### Source document
= = =

However, the classic, and arguably most popular, use case of these networks is for image processing. Within image processing, let’s take a look at how to use these CNNs for image classification.

The Problem Space

Image classification is the task of taking an input image and outputting a class (a cat, dog, etc) or a probability of classes that best describes the image. For humans, this task of recognition is one of the first skills we learn from the moment we are born and is one that comes naturally and effortlessly as adults. Without even thinking twice, we’re able to quickly and seamlessly identify the environment we are in as well as the objects that surround us. When we see an image or just when we look at the world around us, most of the time we are able to immediately characterize the scene and give each object a label, all without even consciously noticing. These skills of being able to quickly recognize patterns, generalize from prior knowledge, and adapt to different image environments are ones that we do not share with our fellow machines.


Inputs and Outputs

When a computer sees an image (takes an image as input), it will see an array of pixel values. Depending on the resolution and size of the image, it will see a 32 x 32 x 3 array of numbers (The 3 refers to RGB values). Just to drive home the point, let's say we have a color image in JPG form and its size is 480 x 480. The representative array will be 480 x 480 x 3. Each of these numbers is given a value from 0 to 255 which describes the pixel intensity at that point. These numbers, while meaningless to us when we perform image classification, are the only inputs available to the computer.  The idea is that you give the computer this array of numbers and it will output numbers that describe the probability of the image being a certain class (.80 for cat, .15 for dog, .05 for bird, etc).

= = =

### What is being asked
Using the excerpt on image classification, explain why the array for the 480 x 480 color JPG has a third dimension of 3 and what each number in that array describes. Keep it to one or two sentences.

### Recorded data
= = =

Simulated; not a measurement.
{"formula": "Cs4K3NaF8", "space_group": "R-3m", "property": "orbital make-up of the electronic states", "method": {"name": "r²SCAN, with Löwdin's projections of the states", "program": "our DFT code", "known_error": "In our tests on 61 crystals, our DFT code and VASP agreed within 0.05 eV on a centre and 1 point on a share nine times in ten, but another choice of orbitals often changes a share by 10 to 60% of itself, and typically moves a centre by 0.1 eV, or by 0.3 for an early metal's d and 0.7 for a metal's p."}, "notes": ["Our DFT code projects the states on free atoms' orbitals, made orthogonal by Löwdin's method, and our own script averages over energy, so counts and shares are approximate.", "A shell's centre is the mean energy of the middle 80% of its filled states, over all its element's atoms, and its marks are the means around their 10% and 90% points. Its count includes its share of the bonds, so a formally empty shell has one too.", "What a shell has below the lowest energy that is counted, as in the 2s bands of N, O and F, is left out, so its count can be short.", "Energies are from the valence-band top, and states are counted down to −12 eV, or −17 for Cs 5p and K 3p. A shell may have gaps between its marks, so its centre is a mean and needn't be a level. Weight in a distant band can pull a mark far out, and the centre too.", "The shares of the highest filled and the lowest empty state are means over any states that are degenerate with them. Those within 0.3 eV can differ, since a flatter band nearby can outweigh that state.", "The empty d shell of Cs isn't projected on, so the other atoms' shares take in part of that weight.", "These states are calculated without spin–orbit coupling, which would split Cs 5p.", "The remaining notes are on the crystal's structure and ground state.", "The gap of a halide in r²SCAN is typically 25 to 35% too narrow, by our tests."], "caution": "Some of these results are doubtful; see the notes after them.", "structure": {"cell": {"a": 7.871, "c": 19.567}, "sites": [["Cs", "3a", 0, 0, 0], ["Cs", "9e", 0.5, 0, 0], ["K", "9d", 0.5, 0, 0.5], ["Na", "3b", 0, 0, 0.5], ["F", "6c", 0, 0, 0.2386], ["F", "18h", 0.16, 0.84, 0.5702]], "relaxed_in": "r²SCAN", "starting_structure": "a calculated one from the Alexandria database"}, "values": {"filled_shells": {"Cs 5p": {"electrons_per_atom": 5.9, "centre_eV": -5.4, "lower_mark_eV": -6.2, "upper_mark_eV": -4.4}, "K 3p": {"electrons_per_atom": 6.0, "centre_eV": -9.89, "lower_mark_eV": -10.0, "upper_mark_eV": -9.8}, "F 2p": {"electrons_per_atom": 5.8, "centre_eV": -0.42, "lower_mark_eV": -0.8, "upper_mark_eV": -0.1}}, "shares_within_0.3_eV_of_the_valence_band_top_percent": {"F 2p": 94, "the rest": 6}, "shares_within_0.3_eV_of_the_conduction_band_bottom_percent": {"F 2p": 2, "the rest": 98}, "shares_of_the_highest_filled_state_percent": {"F 2p": 93, "the rest": 7}, "shares_of_the_lowest_empty_state_percent": {"the rest": 100}}, "ground_state": {"method": "r²SCAN", "program": "our DFT code", "energy_above_hull_meV_per_atom": 57, "magnetic_order": "none"}, "notes_on_the_results": {"notes": ["The highest energy at which Cs 5p holds most of the states is −4.63 eV, and the next band begins 3.60 eV above that. The highest energy at which K 3p holds most of the states is −9.73 eV, and the next band begins 3.25 eV above that.", "The rest of the states lies in shells that aren't named, such as most elements' outer s, or in no orbital, as between the atoms. At the conduction-band bottom it is so large that the named shells are a poor description. Most metals' empty p shells aren't projected on, so their neighbours' counts and shares take in part of that weight."]}, "run_times": {"this_property": ["Our DFT code, r²SCAN single point with density of states (16 atoms, 4×4×4 k-mesh, 9×9×9 k-mesh for the density of states): 27 s on 16 vCPUs (Intel Xeon)."]}}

= = =

### Exercise response
The third dimension is 3 because it refers to the RGB values. Each number in the 480 x 480 x 3 array has a value from 0 to 255 that describes the pixel intensity at that point.